**INSTRUCTIONS TO FOLLOW:** Here are some records. Transcribe all of them exactly.

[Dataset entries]
────────────────────────────────────────
O -9.115 20.097 1.28
O -3.77 20.148 1.31
O -6.456 20.456 1.288
O -9.141 25.174 1.269
O -9.909 27.601 1.709
O -4.539 7.245 1.813
O -1.899 7.934 1.819
O -9.822 12.326 1.821
O -4.531 12.349 1.811
O -7.185 13.002 1.799
O -1.909 13.01 1.823
O -9.849 17.388 1.826
O -4.575 17.418 1.803
O -7.211 18.095 1.833
O -9.845 22.47 1.829
O -4.57 22.494 1.838
O -7.205 23.164 1.821
O -1.958 18.068 1.882
Zr -0.137 3.888 2.548
Zr -2.782 6.255 2.543
Zr -0.138 8.95 2.542
Zr -2.774 11.321 2.549
Zr -5.433 14.026 2.543
Zr -8.079 16.397 2.544
Zr -8.072 21.462 2.544
Zr -5.371 8.931 2.588
Zr -8.034 11.337 2.569
Zr -0.152 13.997 2.569
Zr -2.811 16.386 2.558
Zr -5.439 19.089 2.57
O -1.412 5.25 3.824
O -4.05 9.966 3.847
O -6.7 10.312 3.837
O -1.404 10.328 3.821
O -9.352 15.025 3.829
O -4.07 15.021 3.834
O -6.705 15.396 3.829
O -1.415 15.402 3.835
O -9.341 20.096 3.833
O -6.72 20.476 3.838
O -9.331 25.181 3.815
O -4.101 20.114 3.86
O -0.702 7.956 4.38
O -3.343 12.333 4.378
O -5.998 13.012 4.361
O -0.701 13.031 4.384
O -8.631 17.4 4.376
O -3.378 17.406 4.369
O -6.005 18.096 4.383
O -8.635 22.483 4.364
Zr -2.481 8.965 5.08
Zr -5.113 11.336 5.111
Zr -7.761 14.036 5.098
Zr -2.491 14.028 5.104
Zr -10.399 16.405 5.094
Zr -5.127 16.39 5.095
Zr -7.77 19.1 5.097
Zr -10.395 21.474 5.082
O -1.224 10.347 6.354
O -3.867 15.03 6.381
O -6.512 15.418 6.387
O -9.154 20.1 6.39
O -4.575 12.335 6.925
O -1.93 13.027 6.923
O -9.844 17.414 6.92
O -4.559 17.418 6.901
O -7.21 18.109 6.947
O -9.849 22.478 6.917
Zr -0.195 8.974 7.561
Zr -5.447 14.032 7.638
Zr -8.08 16.411 7.633
Zr -2.798 11.323 7.656
O -1.454 10.284 8.919
O -4.057 15.014 8.925
O -6.711 15.424 8.937
O -9.417 20.08 8.96

A periodic cell (NiO128Zr64, charge +4), relaxed in r2SCAN:
193
Lattice="0 10.1442 10.1948 0 10.1442 -10.1948 -10.5722 10.1442 0" pbc="T T T"
O -1.031 10.232 -8.862
O -3.841 15.047 -8.92
O -6.474 15.443 -8.908
O -1.905 12.982 -8.426
O -7.154 18.155 -8.379
Zr -2.788 11.352 -7.596
Zr -5.428 14.039 -7.648
Zr -8.045 16.41 -7.645
Zr -0.209 8.846 -7.496
O -9.367 20.183 -6.463
O -4.054 15.04 -6.365
O -6.705 15.415 -6.367
O -1.468 10.29 -6.315
O -6.705 20.385 -6.347
O -8.707 17.466 -5.912
O -5.994 18.062 -5.865
O -0.754 7.903 -5.775
O -3.371 12.336 -5.806
O -5.984 13.038 -5.81
O -0.761 13.006 -5.844
O -3.35 17.429 -5.841
O -8.738 22.541 -5.628
Zr -2.533 8.932 -5.06
Zr -5.131 11.334 -5.083
Zr -7.746 14.028 -5.105
Zr -2.478 14.046 -5.097
Zr -10.391 16.35 -5.073
Zr -5.106 16.403 -5.103
Zr -7.763 19.065 -5.084
Zr -10.49 21.477 -5.066
O -9.154 20.092 -3.865
O -1.205 5.261 -3.806
O -3.871 9.958 -3.809
O -1.231 10.305 -3.804
O -9.132 15.03 -3.815
O -3.868 15.015 -3.807
O -6.489 15.399 -3.831
O -1.223 15.398 -3.809
O -3.857 20.108 -3.815
O -6.496 20.474 -3.821
O -9.151 25.161 -3.808
O -6.505 10.329 -3.744
O -7.184 13.023 -3.258
O -1.899 13.006 -3.312
O -9.822 17.416 -3.294
O -4.558 17.409 -3.277
O -7.187 18.09 -3.31
O -1.924 18.096 -3.275
O -7.175 23.165 -3.314
O -1.921 7.954 -3.241
O -4.558 12.323 -3.236
O -9.89 22.433 -3.208
Zr -8.125 11.318 -2.651
Zr -0.162 3.896 -2.554
Zr -5.405 8.907 -2.565
Zr -0.127 8.97 -2.557
Zr -2.742 11.315 -2.595
Zr -5.402 14.051 -2.611
Zr -8.072 16.431 -2.572
Zr -2.792 16.409 -2.554
Zr -8.074 21.47 -2.566
Zr -2.773 6.247 -2.539
Zr -0.146 14.017 -2.533
Zr -5.417 19.123 -2.541
O -1.4 5.258 -1.262
O -3.984 9.913 -1.283
O -1.376 10.347 -1.261
O -9.339 15.056 -1.277
O -6.636 15.399 -1.305
O -1.406 15.418 -1.266
O -9.309 20.087 -1.283
O -4.047 20.103 -1.254
O -6.684 20.485 -1.27
O -9.332 25.172 -1.267
O -4.066 14.991 -1.249
O -6.834 10.437 -1.134
O -3.238 12.398 -0.801
O -0.711 18.084 -0.751
O -3.34 22.511 -0.757
O -8.647 27.534 -0.81
O -0.638 2.895 -0.721
O -3.332 7.268 -0.73
O -5.99 8.002 -0.729
O -0.652 7.958 -0.737
O -8.585 12.445 -0.737
O -0.659 13.056 -0.699
O -8.587 17.378 -0.715
O -3.328 17.405 -0.726
O -5.973 18.096 -0.738
O -8.592 22.487 -0.74
O -5.971 23.187 -0.715
O -6.086 12.848 -0.55
Zr -2.467 3.894 0.002
Zr -5.085 6.252 -0.005
Zr -7.772 8.788 0.027
Zr -2.385 8.926 0.001
Zr -4.727 11.311 0.021
Zr -2.409 14.084 0.017
Zr -7.794 14.3 -0.035
Zr -10.408 16.425 0.022
Zr -5.066 16.439 -0.004
Zr -7.733 19.115 -0.003
Zr -2.44 19.1 0.018
Zr -10.356 21.482 -0.009
Zr -5.09 21.485 0.011
Zr -7.75 24.183 0.005
Zr -10.399 26.545 -0.03
Zr -10.436 11.363 0.075
Ni -7.303 11.597 0.241
O -8.586 10.486 1.067
O -1.2 5.254 1.285
O -3.682 9.993 1.312
O -1.123 10.341 1.302
O -6.206 10.48 1.264
O -9.123 15.078 1.303
O -3.811 15.062 1.283
O -6.48 15.371 1.276
O -1.159 15.434 1.3
O -9.085 20.121 1.279
O -3.769 20.134 1.302
O -6.449 20.474 1.293
O -9.117 25.254 1.29
O -7.301 12.914 1.58
O -9.701 27.785 1.638
O -4.528 7.302 1.794
O -1.867 7.932 1.804
O -4.413 12.421 1.784
O -1.862 13.044 1.813
O -9.822 17.426 1.826
O -4.548 17.419 1.821
O -7.184 18.097 1.829
O -1.905 18.056 1.84
O -9.799 22.508 1.814
O -4.55 22.493 1.834
O -7.195 23.194 1.832
O -9.871 12.362 1.943
Zr -2.776 6.265 2.548
Zr -5.374 14.045 2.516
Zr -0.117 14.028 2.548
Zr -0.166 3.902 2.571
Zr -5.372 8.952 2.576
────────────────────────────────────────
**ANSWER FOR THE TASK:**
O -9.115 20.097 1.28
O -3.77 20.148 1.31
O -6.456 20.456 1.288
O -9.141 25.174 1.269
O -9.909 27.601 1.709
O -4.539 7.245 1.813
O -1.899 7.934 1.819
O -9.822 12.326 1.821
O -4.531 12.349 1.811
O -7.185 13.002 1.799
O -1.909 13.01 1.823
O -9.849 17.388 1.826
O -4.575 17.418 1.803
O -7.211 18.095 1.833
O -9.845 22.47 1.829
O -4.57 22.494 1.838
O -7.205 23.164 1.821
O -1.958 18.068 1.882
Zr -0.137 3.888 2.548
Zr -2.782 6.255 2.543
Zr -0.138 8.95 2.542
Zr -2.774 11.321 2.549
Zr -5.433 14.026 2.543
Zr -8.079 16.397 2.544
Zr -8.072 21.462 2.544
Zr -5.371 8.931 2.588
Zr -8.034 11.337 2.569
Zr -0.152 13.997 2.569
Zr -2.811 16.386 2.558
Zr -5.439 19.089 2.57
O -1.412 5.25 3.824
O -4.05 9.966 3.847
O -6.7 10.312 3.837
O -1.404 10.328 3.821
O -9.352 15.025 3.829
O -4.07 15.021 3.834
O -6.705 15.396 3.829
O -1.415 15.402 3.835
O -9.341 20.096 3.833
O -6.72 20.476 3.838
O -9.331 25.181 3.815
O -4.101 20.114 3.86
O -0.702 7.956 4.38
O -3.343 12.333 4.378
O -5.998 13.012 4.361
O -0.701 13.031 4.384
O -8.631 17.4 4.376
O -3.378 17.406 4.369
O -6.005 18.096 4.383
O -8.635 22.483 4.364
Zr -2.481 8.965 5.08
Zr -5.113 11.336 5.111
Zr -7.761 14.036 5.098
Zr -2.491 14.028 5.104
Zr -10.399 16.405 5.094
Zr -5.127 16.39 5.095
Zr -7.77 19.1 5.097
Zr -10.395 21.474 5.082
O -1.224 10.347 6.354
O -3.867 15.03 6.381
O -6.512 15.418 6.387
O -9.154 20.1 6.39
O -4.575 12.335 6.925
O -1.93 13.027 6.923
O -9.844 17.414 6.92
O -4.559 17.418 6.901
O -7.21 18.109 6.947
O -9.849 22.478 6.917
Zr -0.195 8.974 7.561
Zr -5.447 14.032 7.638
Zr -8.08 16.411 7.633
Zr -2.798 11.323 7.656
O -1.454 10.284 8.919
O -4.057 15.014 8.925
O -6.711 15.424 8.937
O -9.417 20.08 8.96

A periodic cell (NiO128Zr64, charge +4), relaxed in r2SCAN:
193
Lattice="0 10.1442 10.1948 0 10.1442 -10.1948 -10.5722 10.1442 0" pbc="T T T"
O -1.031 10.232 -8.862
O -3.841 15.047 -8.92
O -6.474 15.443 -8.908
O -1.905 12.982 -8.426
O -7.154 18.155 -8.379
Zr -2.788 11.352 -7.596
Zr -5.428 14.039 -7.648
Zr -8.045 16.41 -7.645
Zr -0.209 8.846 -7.496
O -9.367 20.183 -6.463
O -4.054 15.04 -6.365
O -6.705 15.415 -6.367
O -1.468 10.29 -6.315
O -6.705 20.385 -6.347
O -8.707 17.466 -5.912
O -5.994 18.062 -5.865
O -0.754 7.903 -5.775
O -3.371 12.336 -5.806
O -5.984 13.038 -5.81
O -0.761 13.006 -5.844
O -3.35 17.429 -5.841
O -8.738 22.541 -5.628
Zr -2.533 8.932 -5.06
Zr -5.131 11.334 -5.083
Zr -7.746 14.028 -5.105
Zr -2.478 14.046 -5.097
Zr -10.391 16.35 -5.073
Zr -5.106 16.403 -5.103
Zr -7.763 19.065 -5.084
Zr -10.49 21.477 -5.066
O -9.154 20.092 -3.865
O -1.205 5.261 -3.806
O -3.871 9.958 -3.809
O -1.231 10.305 -3.804
O -9.132 15.03 -3.815
O -3.868 15.015 -3.807
O -6.489 15.399 -3.831
O -1.223 15.398 -3.809
O -3.857 20.108 -3.815
O -6.496 20.474 -3.821
O -9.151 25.161 -3.808
O -6.505 10.329 -3.744
O -7.184 13.023 -3.258
O -1.899 13.006 -3.312
O -9.822 17.416 -3.294
O -4.558 17.409 -3.277
O -7.187 18.09 -3.31
O -1.924 18.096 -3.275
O -7.175 23.165 -3.314
O -1.921 7.954 -3.241
O -4.558 12.323 -3.236
O -9.89 22.433 -3.208
Zr -8.125 11.318 -2.651
Zr -0.162 3.896 -2.554
Zr -5.405 8.907 -2.565
Zr -0.127 8.97 -2.557
Zr -2.742 11.315 -2.595
Zr -5.402 14.051 -2.611
Zr -8.072 16.431 -2.572
Zr -2.792 16.409 -2.554
Zr -8.074 21.47 -2.566
Zr -2.773 6.247 -2.539
Zr -0.146 14.017 -2.533
Zr -5.417 19.123 -2.541
O -1.4 5.258 -1.262
O -3.984 9.913 -1.283
O -1.376 10.347 -1.261
O -9.339 15.056 -1.277
O -6.636 15.399 -1.305
O -1.406 15.418 -1.266
O -9.309 20.087 -1.283
O -4.047 20.103 -1.254
O -6.684 20.485 -1.27
O -9.332 25.172 -1.267
O -4.066 14.991 -1.249
O -6.834 10.437 -1.134
O -3.238 12.398 -0.801
O -0.711 18.084 -0.751
O -3.34 22.511 -0.757
O -8.647 27.534 -0.81
O -0.638 2.895 -0.721
O -3.332 7.268 -0.73
O -5.99 8.002 -0.729
O -0.652 7.958 -0.737
O -8.585 12.445 -0.737
O -0.659 13.056 -0.699
O -8.587 17.378 -0.715
O -3.328 17.405 -0.726
O -5.973 18.096 -0.738
O -8.592 22.487 -0.74
O -5.971 23.187 -0.715
O -6.086 12.848 -0.55
Zr -2.467 3.894 0.002
Zr -5.085 6.252 -0.005
Zr -7.772 8.788 0.027
Zr -2.385 8.926 0.001
Zr -4.727 11.311 0.021
Zr -2.409 14.084 0.017
Zr -7.794 14.3 -0.035
Zr -10.408 16.425 0.022
Zr -5.066 16.439 -0.004
Zr -7.733 19.115 -0.003
Zr -2.44 19.1 0.018
Zr -10.356 21.482 -0.009
Zr -5.09 21.485 0.011
Zr -7.75 24.183 0.005
Zr -10.399 26.545 -0.03
Zr -10.436 11.363 0.075
Ni -7.303 11.597 0.241
O -8.586 10.486 1.067
O -1.2 5.254 1.285
O -3.682 9.993 1.312
O -1.123 10.341 1.302
O -6.206 10.48 1.264
O -9.123 15.078 1.303
O -3.811 15.062 1.283
O -6.48 15.371 1.276
O -1.159 15.434 1.3
O -9.085 20.121 1.279
O -3.769 20.134 1.302
O -6.449 20.474 1.293
O -9.117 25.254 1.29
O -7.301 12.914 1.58
O -9.701 27.785 1.638
O -4.528 7.302 1.794
O -1.867 7.932 1.804
O -4.413 12.421 1.784
O -1.862 13.044 1.813
O -9.822 17.426 1.826
O -4.548 17.419 1.821
O -7.184 18.097 1.829
O -1.905 18.056 1.84
O -9.799 22.508 1.814
O -4.55 22.493 1.834
O -7.195 23.194 1.832
O -9.871 12.362 1.943
Zr -2.776 6.265 2.548
Zr -5.374 14.045 2.516
Zr -0.117 14.028 2.548
Zr -0.166 3.902 2.571
Zr -5.372 8.952 2.576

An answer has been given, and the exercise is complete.